I made the switch to SBG (Standards Based Grading) this year, and one thing I discovered about my course is that I do not provide nearly enough ~~scaffolding~~ support for students to study the material in the way that they can best learn it. I saw this across the entire course, but I also saw this on a standard-by-standard basis. Often a student needed to study for a quiz they did poorly on and the best advice I could give was “Study the quiz I gave back to you!”. [2]

So I decided to edit my class website around the standards and **create a page on my website for each standard**.

Here’s where I am 7 standards in:

Each webpage looks something like this:

So on it, I (try to) clearly explain what each standard *means* in terms of “I can” statements. I also have resources for *learning* and *practicing* the standard [3], as well as vocabulary.

Notice that I have both online material and worksheets that students can print off for those who have no internet at home (they have access to computers & a printer throughout the school day while at school). Notice also that (nearly) all of those worksheets have the answers with them.

This summer I intend to continue adding resources, and I have some questions of the MTBoS:

- If you had a website/webpage like this, what else would you provide for your students?
- Are there other good resources for practice or learning that you would include?
- How would you encourage students to use this?

I described my idea to one particularly motivated student of mine and she exclaimed “OMG, why didn’t you do that this year?!?”, to which I had to explain how teachers become better every year. I told her to be thankful she didn’t have me 3 years ago. 🙂

Here are some links to the standards I’ve made so far for my Precalculus class[4]:

- 0.1 Multiplication Facts
- 0.2 Fraction Operations
- 0.3 Exponent Operations
- 0.4 Solving for the Variable
- 0.5 Solving for the Variable in a Fraction
- 0.6 Radicals
- 0.7 Polynomial Operations
- 1.1 Connecting the Four Representations of a Function

I plan on working on this tool over the summer. It will do several things for me:

- Organize my materials as a teacher for other teachers to use.
- Focus on what “Proficiency” and “Mastery” means on each topic I teach (by working out the “I can” statements) [5].
- Help me learn the textbook that was new this year to my class, and which I used very little.

As always, thank you for reading and providing feedback, MTBoS!

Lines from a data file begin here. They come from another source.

Computed values

r2SCAN+rVV10 gives Fr2TcBr6 (space group No. 225) an energy above the convex hull of 0.0 meV per atom, a calculated density of 5.46 g/cc and an energy of formation including the spin-orbit interaction of -1.336 eV atom⁻¹.
r2SCAN meta-GGA predicts that trilithium tantalate (Li3TaO4) (space group No. 12) has a calculated density of 5.92 g/cc.
r2SCAN meta-GGA gives ThZn2 (space group No. 191) a R(450 nm) of 69 %, a R(550 nm) of 71 %, a R(633 nm) of 69 % and a R(650 nm) of 68 %.
r2SCAN meta-GGA gives YBiCu2O2Se2 (space group No. 99) an in-plane (ab) electron effective mass of 0.18 m_e and an electron effective mass along [001] of 0.55 m_e.
r2SCAN meta-GGA predicts that BiCuO3 (space group P21/c) has a calculated minimum direct band gap of 0.98 eV and a calculated band gap including spin-orbit coupling of 0.64 eV.
r2SCAN meta-GGA gives Ba2AuZn2 (space group C2/m) a mean Bader atomic volume of barium of 31.3 Å³, a mean Bader atomic volume of gold of 33.8 Å³ and a mean Bader atomic volume of zinc of 29.1 Å³.
r2SCAN meta-GGA predicts that Sc2ZrRh3 (space group No. 123) has a Sc 3d PDOS per atom integrated over occupied states of 1.8, an E_F-referenced center of mass of the occupied Sc 3d partial DOS of -2.82 eV, a Zr 4d PDOS per atom integrated over occupied states of 2.9, an E_F-referenced center of mass of the occupied Zr 4d partial DOS of -3.28 eV, a Rh 4d PDOS per atom integrated over occupied states of 8.4 and an E_F-referenced center of mass of the occupied Rh 4d partial DOS of -3.16 eV.
r2SCAN+rVV10 predicts that Cs2Li2TiTe4 (space group No. 21) has a valence-band separation E_v1 − E_v2 of 0.73 eV.
HSE06 hybrid DFT gives C11H8Br3HgN3O (space group No. 12) a calculated minimum direct band gap of 2.83 eV, a calculated band gap including spin-orbit coupling of 2.83 eV and a calculated lowest direct bandgap including spin-orbit interaction of 2.85 eV.
r2SCAN meta-GGA gives La2IrZn5 (space group Cmcm) an absorptive part of the interband relative permittivity at 0.5 eV of 110, an absorptive part of the interband relative permittivity at 0.75 eV of 74, an absorptive part of the interband relative permittivity at 1 eV of 59, an absorptive part of the interband relative permittivity at 1.25 eV of 41, an absorptive part of the interband relative permittivity at 1.5 eV of 25 and an absorptive part of the interband relative permittivity at 2 eV of 17.
r2SCAN meta-GGA gives La4ScAg3 (space group No. 47) a La-5d N(E_F) per eV per La atom of 1.18, a La-4f N(E_F) per eV per La atom of 0.12, a Sc-3d N(E_F) per eV per Sc atom of 1.14 and an Ag-4d N(E_F) per eV per Ag atom of 0.077.
r2SCAN meta-GGA gives LuAlSi (space group Cmcm) a bulk modulus B_0 of 99 GPa.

[1] When I hear scaffolding, this is what I think of. Besides, that’s an edu-jargon term.

[2] This isn’t *bad* advice, but it also shouldn’t be the best I can do.

[3] Yes, that’s Khan Academy that you see there because I believe that KA *can* be a good resource. No, it don’t in any way replace good teaching, but for some students and some topics, it can be extremely helpful.

[4] These standards are subject to change, so please give advice to me if you see something funny about them as well.

[5] I hope to look at standards that other states provide, as well as “breakdowns of the standards”. Those things never interested me before SBG.